Sunday, August 28, 2011

Math error in news: divorce rates

I heard an egregious math error the other day on NPR (from the morning of Friday, August 26. The story was about divorce statistics in the United States, regional differences, and changes over time.

The statement in questions was worded something like this:
The South has one of the highest rates of divorce in the country. One reason is that it has more marriages than elsewhere.
Sounds plausible right? Only if you redifine the concepts of what you are hearing. This is an egregious type mismatch of a rate to a number. a rate is the ratio of the subset to the whole (whatever the whole is), and a number is..well... it's just the count with no division going on. The rate is presumably the number of divorces per capita (entire population of the region).
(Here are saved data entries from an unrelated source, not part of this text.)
First-principles data

| compound | system | functional | remark | result |
|---|---|---|---|---|
| gas-phase reaction Al(CH3CH(CH3)O)(CH3)2 + cyclo[NHSiH2NHSiH2] → Al(NHSiH2NHSiH2CH3)(CH3CH(CH3)O)(CH3) | second reactant: a molecular model of a silazane ring of two Si; surface modeled: silicon nitride | PBE0-D3(BJ)//ωB97X-D3(BJ) | not checked against measurements; the new group bends back onto the metal, which a surface may not allow; a structure keeps a stray imaginary mode | ΔH_rxn at 298 K -169.2 kJ mol⁻¹ |
| the gas-phase insertion Al(CH3)2Cl + SiF2 → Al(SiF2CH3)(CH3)Cl | - | CCSD(T)//ωB97X-D3(BJ) | - | ΔH_rxn at 298 K -128.2 kJ mol⁻¹ |
| homogeneous gas reaction MoCl4 + CH3 → MoCl3 + CH3Cl (abstraction route) | - | CCSD(T)//ωB97X-D3(BJ) | the same calculation in ωB97M-V missed its lab check on transition metals' reaction enthalpies | ΔH_rxn at 298 K -23.1 kJ mol⁻¹ |
| gas-phase reaction of RhH(CO)3 with SiH4 giving the oxidative-addition product RhH2(SiH3)(CO)3 | - | r²SCAN-D4//ωB97X-D3(BJ) | the same calculation in ωB97M-V missed its lab check on transition metals' reaction enthalpies | ΔH_rxn at 298 K -64.4 kJ mol⁻¹ |
| gas-phase reaction SiCl3(OtBu) → SiCl3(OH) + Me2C=CH2 | - | ωB97M-V//PBE0-D3(BJ) | not checked against measurements | enthalpy of reaction at 298 K 67.6 kJ mol⁻¹; Gibbs free energy change of the reaction at 298 K and 1 bar 12 kJ mol⁻¹; Gibbs free energy change of the reaction at 500 K and 1 bar -28 kJ mol⁻¹; Gibbs free energy change of the reaction at 700 K and 1 bar -67 kJ mol⁻¹ |
| protonolysis reaction NbCl5(g) + CH3OH(g) → Nb(CH3O)Cl4(g) + HCl(g) | - | r²SCAN-D4//ωB97X-D3(BJ) | the same calculation in ωB97M-V missed its lab check on transition metals' reaction enthalpies | ΔH_rxn at 298 K -38.7 kJ mol⁻¹ |
| gas-phase reaction Pt(MeCp)(CH3)3 → Pt(CH3)2 + cyclo[C(CH3)CHCH(CH3)CHCH] | - | ωB97M-V//PBE0-D3(BJ) | not checked against measurements | enthalpy of reaction at 298 K 146.2 kJ mol⁻¹ |
| gas-phase reaction HF → F + H | - | CCSD(T)//PBE0-D3(BJ) | not checked against measurements | enthalpy of reaction at 298 K 566.2 kJ mol⁻¹ |
| gas-phase protolysis Co(tmeda)Cl2 + HCOOH → Co(tmeda)(HCOO)Cl + HCl | tmeda: tetramethylethylenediamine | r²SCAN-D4//ωB97X-D3(BJ) | the same calculation in ωB97M-V missed its lab check on transition metals' reaction enthalpies | ΔH_rxn at 298 K 29.1 kJ mol⁻¹ |
| gas-phase reaction CHICO → CHCO + I | - | CCSD(T)//PBE0-D3(BJ) | - | enthalpy of reaction at 298 K 227.5 kJ mol⁻¹ |
| gas-phase reaction MoCl5 + SiH(OSiH3)3 → Mo(Si(OSiH3)3)Cl4 + HCl | second reactant: a molecular model of a hydride; surface modeled: silica | ωB97M-V//ωB97X-D3(BJ) | not checked against measurements; the new group bends back onto the metal, which a surface may not allow | ΔH_rxn at 298 K 6.3 kJ mol⁻¹; ΔG_rxn (100 °C, 1 bar) 25.1 kJ mol⁻¹; ΔG_rxn (200 °C, 1 bar) 29.3 kJ mol⁻¹; ΔG_rxn (300 °C, 1 bar) 33.3 kJ mol⁻¹; ΔG_rxn (400 °C, 1 bar) 37.0 kJ mol⁻¹ |
| gas-phase reaction GeBr4 + HF → GeFBr3 + HBr | - | ωB97M(2)//PBE0-D3(BJ) | - | enthalpy of reaction at 298 K 14.9 kJ mol⁻¹ |
| gas-phase reaction SiCl3(CH2CH2CH3) + SiF(OSiH3)3 → SiFCl2(CH2CH2CH3) + SiCl(OSiH3)3 | second reactant: a molecular model of a fluoride; surface modeled: silica | ωB97M-V//ωB97X-D3(BJ) | not checked against measurements | ΔH_rxn at 298 K 2.6 kJ mol⁻¹; ΔG_rxn (100 °C, 1 bar) -6.4 kJ mol⁻¹; ΔG_rxn (200 °C, 1 bar) -8.3 kJ mol⁻¹; ΔG_rxn (300 °C, 1 bar) -10.1 kJ mol⁻¹; ΔG_rxn (400 °C, 1 bar) -11.8 kJ mol⁻¹ |
| the gas-phase reaction TiCp(NMe2)3 + H2O → TiCp(NMe2)2(OH) + HNMe2 | - | ωB97M-V//PBE0-D3(BJ) | not checked against measurements | enthalpy of reaction at 298 K -55.4 kJ mol⁻¹; Gibbs free energy change of the reaction at 298 K and 1 bar -63 kJ mol⁻¹; Gibbs free energy change of the reaction at 500 K and 1 bar -69 kJ mol⁻¹; Gibbs free energy change of the reaction at 700 K and 1 bar -75 kJ mol⁻¹ |
| gas-phase reaction cyclo[CH(CH3)CH2CH2CH2CH2CH2] → cyclo[C(CH3)CH2CH2CH2CH2CH] + H2 | - | PBE0-D3(BJ) | not checked against measurements | enthalpy of reaction at 298 K 123.4 kJ mol⁻¹; reaction entropy at 298 K and 1 bar 135 J/(mol K) |
| gas-phase reaction Al(C2H5)2(dmap) → Al(CH3NCH2CH(CH3)O)(C2H5)2 + CH3 | dmap: 1-dimethylamino-2-propoxide | RPBE//PBE0-D3(BJ) | not checked against measurements | enthalpy of reaction at 298 K 236.8 kJ mol⁻¹ |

The statement, as is, is inferring a number (more marriages) from a rate (higher divorce rate).



So maybe you have a large number of divorces and that can be because here is a large number of marriages (which may or may not be because of a large number of people). That is a reasonable inference to make.  

Or you might have a large marriage rate leading to a large marriage number in the region and (assuming people tend to get married within a region) this could lead to a large number of divorces in the region, and so immediately a large divorce rate.

But note this is all relative. A region could have a large divorce rate but small number of marriages or divorces. (or contrapositively, a lower -number- of marriages and high divorce -rate-). Much too unspoken is the relevant contexts for ratios and number comparison.

I don't think this is shoddy math exactly just shoddy use of language (which arguably -is- shoddy mathematics).

First, disclaimers: this is a paraphrase from memory, and I cannot find a transcript to corroborate my hearing.